In Grant & Ors v Darebin City Council [2011] VCAT 2364, the Tribunal considered a preliminary question as to whether a permit was triggered under clause 52.29. Specifically, the Tribunal considered whether either:

  • the removal of the vehicle access to St Georges Road; or
  • the increase in vehicle movements in the right of way which accessed St Georges Road,

constituted an alteration to the access to St Georges Road.

The decision provides some guidance as to what constitutes an alteration to an access for the purposes of clause 52.29.

Before coming to these 2 questions, the Tribunal had to identify the land subject to the clause.

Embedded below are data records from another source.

Calculated properties

Calculations on ZrCl$_{4}$ on fully dehydroxylated α-quartz SiO$_{2}$(0001), closed by siloxane bridges (non-dissociative adsorption, θ = 0.70 nm⁻²) with rev-vdW-DF2//r²SCAN+rVV10 (remark: not checked against measurements) yield an adsorption energy (negative if bound) of -0.34 eV.
With rev-vdW-DF2, we obtain for Ni(acac)2 adsorbed on Al/Ni-terminated NiAl(110) (acac: acetylacetonate) (remark: this method missed its lab check) an adsorption energy (negative if bound) of -1.77 eV and a formation energy (against Ni(s), CH4(g), H2O(g) and H2(g)) of 9.38 eV.
Calculations on SiH3(NEt2) adsorbed on amorphous HfO2 with 6.7 OH per nm² (non-dissociative adsorption, θ = 0.84 nm⁻²) with HSE06-D3//r²SCAN+rVV10 (remark: not checked against measurements; one small patch, and a learned potential made the glass) yield an adsorption energy (negative if bound) of -1.25 eV.
With vdW-DF2, we obtain for NH2 adsorbed on Ru(0001), with a quarter layer of O in hcp hollows (2×2) (coverage 0.99 per nm², intact) (remark: not checked against measurements) an adsorption energy (negative if bound) of -2.53 eV.
Calculations on hexafluorobutadiene adsorbed on Si(100)-(2×1), with one H on each dimer atom (non-dissociative adsorption, θ = 0.85 nm⁻²) with ωB97M-V//r²SCAN+rVV10 (remark: not checked against measurements; at best metastable, as a reacted form is lower in r2SCAN+rVV10) yield an adsorption energy (negative if bound) of -0.37 eV.
Calculations on (2,4-dimethylpentadienyl)(ethylcyclopentadienyl)ruthenium adsorbed on bare α-MoO3(010) (non-dissociative adsorption, θ = 0.77 nm⁻²) with rev-vdW-DF2//r²SCAN+rVV10 (remark: not checked against measurements; electrons probably enter the slab's conduction band, so it's sensitive to the cell and method) yield an adsorption energy (negative if bound) of -1.10 eV.
With RPBE, we obtain for atomic H adsorbed on bare Ag(111) (coverage 0.87 per nm²) (remark: the same calculation in r2SCAN+rVV10 missed its lab check) an adsorption energy (negative if bound) of -1.96 eV and an adsorption energy (against half a free H2 molecule) of 0.33 eV.
Calculations on HCOOH bound to hydroxylated monoclinic ZrO$_{2}$(-111), areal density of bridging OH 4.5/nm² (non-dissociative adsorption, θ = 0.75 nm⁻²) with ωB97M-V//r²SCAN+rVV10 (remark: not checked against measurements; at best metastable, as a reacted form is lower in r2SCAN+rVV10; a bond of the surface opens) yield an adsorption energy (negative if bound) of -1.19 eV.
With optB88-vdW//rev-vdW-DF2, we obtain for SiBr4 adsorbed on Si-terminated ZrSi2(021) (axes c < a < b) (remark: the same calculation in rev-vdW-DF2 missed its lab check) an adsorption energy (negative if bound) of -0.61 eV and a formation energy (against HBr(g), SiH4(g) and H2(g)) of -3.70 eV.
Calculations on SiH3(NMe2) adsorbed on amorphous Si2N2O with 1.7 NH2, 3.4 OH and 3.4 NH per nm² (non-dissociative adsorption, θ = 0.85 nm⁻²) with r²SCAN+rVV10 (remark: not checked against measurements; one small patch, and a learned potential made the glass; the surface is metastable, as it has a lower form) yield an adsorption energy (negative if bound) of -0.59 eV.
Calculations on atomic chlorine on the bare Mo(110) surface (surface coverage 0.89 /nm²) with vdW-DF2 (remark: the same calculation in r2SCAN+rVV10 missed its lab check) yield an adsorption energy (negative if bound) of -3.87 eV and an adsorption energy (against half a free Cl2 molecule) of -2.74 eV.
Calculations on SiHMe3 adsorbed on fluorinated β-Ga2O3(010), with 2.9 terminal F and 8.7 bridging F per nm² (non-dissociative adsorption, θ = 0.73 nm⁻²) with RPBE-D3//r²SCAN+rVV10 (remark: not checked against measurements; the surface is metastable, as it has a lower form; at best metastable, as a reacted form is lower in r2SCAN+rVV10) yield an adsorption energy (negative if bound) of -0.95 eV.
With RPBE-D3//r²SCAN+rVV10, we obtain for aniline adsorbed on hydroxylated α-Al2O3(0001), with 15.3 bridging OH per nm² (coverage 0.73 per nm², intact) (remark: not checked against measurements) an adsorption energy (negative if bound) of -0.74 eV.
Calculations on Al(CH3)3 on mono-Cl-terminated Ge(100)-2×1 (one Cl per dimer atom) (non-dissociative adsorption, θ = 0.78 nm⁻²) with HSE06-D3//r²SCAN+rVV10 (remark: not checked against measurements; counts from the monomer, though the vapour can be largely dimers; at best metastable, as a reacted form is lower in r2SCAN+rVV10) yield an adsorption energy (negative if bound) of -0.44 eV.
With HSE06-D3//r²SCAN+rVV10, we obtain for SiI4 adsorbed on bare anatase TiO2(101) (coverage 0.86 per nm², intact) (remark: not checked against measurements; at best metastable, as a reacted form is lower in r2SCAN+rVV10) an adsorption energy (negative if bound) of -1.66 eV.
With CCSD(T)-corrected RPA+rSE//r²SCAN+rVV10, we obtain for SiH4 adsorbed on 4H-SiC(0001), with one H on each top Si atom (coverage 1.02 per nm², intact) (remark: not checked against measurements) an adsorption energy (negative if bound) of -0.12 eV.
With RPBE, we obtain for CH$_{3}$F adsorbed on the clean W(110) surface (non-dissociative adsorption, θ = 0.88 nm⁻²) (remark: the same calculation in r2SCAN+rVV10 missed its lab check) an adsorption energy (negative if bound) of -0.03 eV.
With r²SCAN+rVV10, we obtain for Al(OMe)3 adsorbed on bare Cu(111) (non-dissociative adsorption, θ = 1.14 nm⁻²) (remark: this method missed its lab check; counts from the monomer, though the vapour can be largely dimers) an adsorption energy (negative if bound) of -1.81 eV.
Calculations on Mo(CO)₆ adsorbed on the clean Ni(111) surface (adsorbed as the whole molecule, 1.20 per square nanometre) with rev-vdW-DF2 (remark: the same calculation in r2SCAN+rVV10 missed its lab check; at best metastable, as a reacted form is lower in r2SCAN+rVV10) yield an adsorption energy (negative if bound) of -2.31 eV.
Calculations on SiH$_{2}$I$_{2}$ at the β-Si$_{3}$N$_{4}$(0001) surface with F and NH densities of 6.0 and 6.0 per nm² (non-dissociative adsorption, θ = 0.67 nm⁻²) with r²SCAN+rVV10 (remark: not checked against measurements) yield an adsorption energy (negative if bound) of -0.48 eV.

On this point, the Tribunal followed an earlier decision in Mount Eliza Action Group Inc. v Mornington Peninsula SC [2010] VCAT 699 and held that clause 52.29 only applied to land 'lying near, close or contiguous' to the land within the Road Zone Category 1. In practical terms, this means that works within the Road Zone Category 1, such as a new crossover or an alteration to a crossover, do not trigger a permit under clause 52.29 'because such works are not works to (but are works on) a road'.

Accordingly, when identifying the land to which clause 52.29 applies, it is only the land that both adjoins and provides the access to the Road Zone Category 1 that needs to be examined to determine whether access is proposed to be created or altered. It is important to note that what will be adjoining will depend on the facts in each case.

On the question as to whether the proposed removal of the existing access triggered a permit, the Tribunal held that the removal of the access did not constitute an alteration under clause 52.29. The Tribunal relied on the ordinary meaning of the word 'alter' and held that:

"There is a difference between alteration and deletion and in this case the access is being deleted, being replaced by a building with a coffee shop at ground level."

On the question of the use of the right of way, the Tribunal said that was not an alteration and observed that:

"The right of way currently exists and provides access to and from St Georges Road to properties including the subject land. That such access has not been used to the extent [proposed] by the subject land does not take away its right to do so and that does not in any way alter the existing access point being the right of way."

The implications of the decisions in Grant and Mt Eliza Action Group should remain at the forefront of planners' minds when assessing applications that propose to alter existing access, or create new access, to land in a Road Zone Category 1.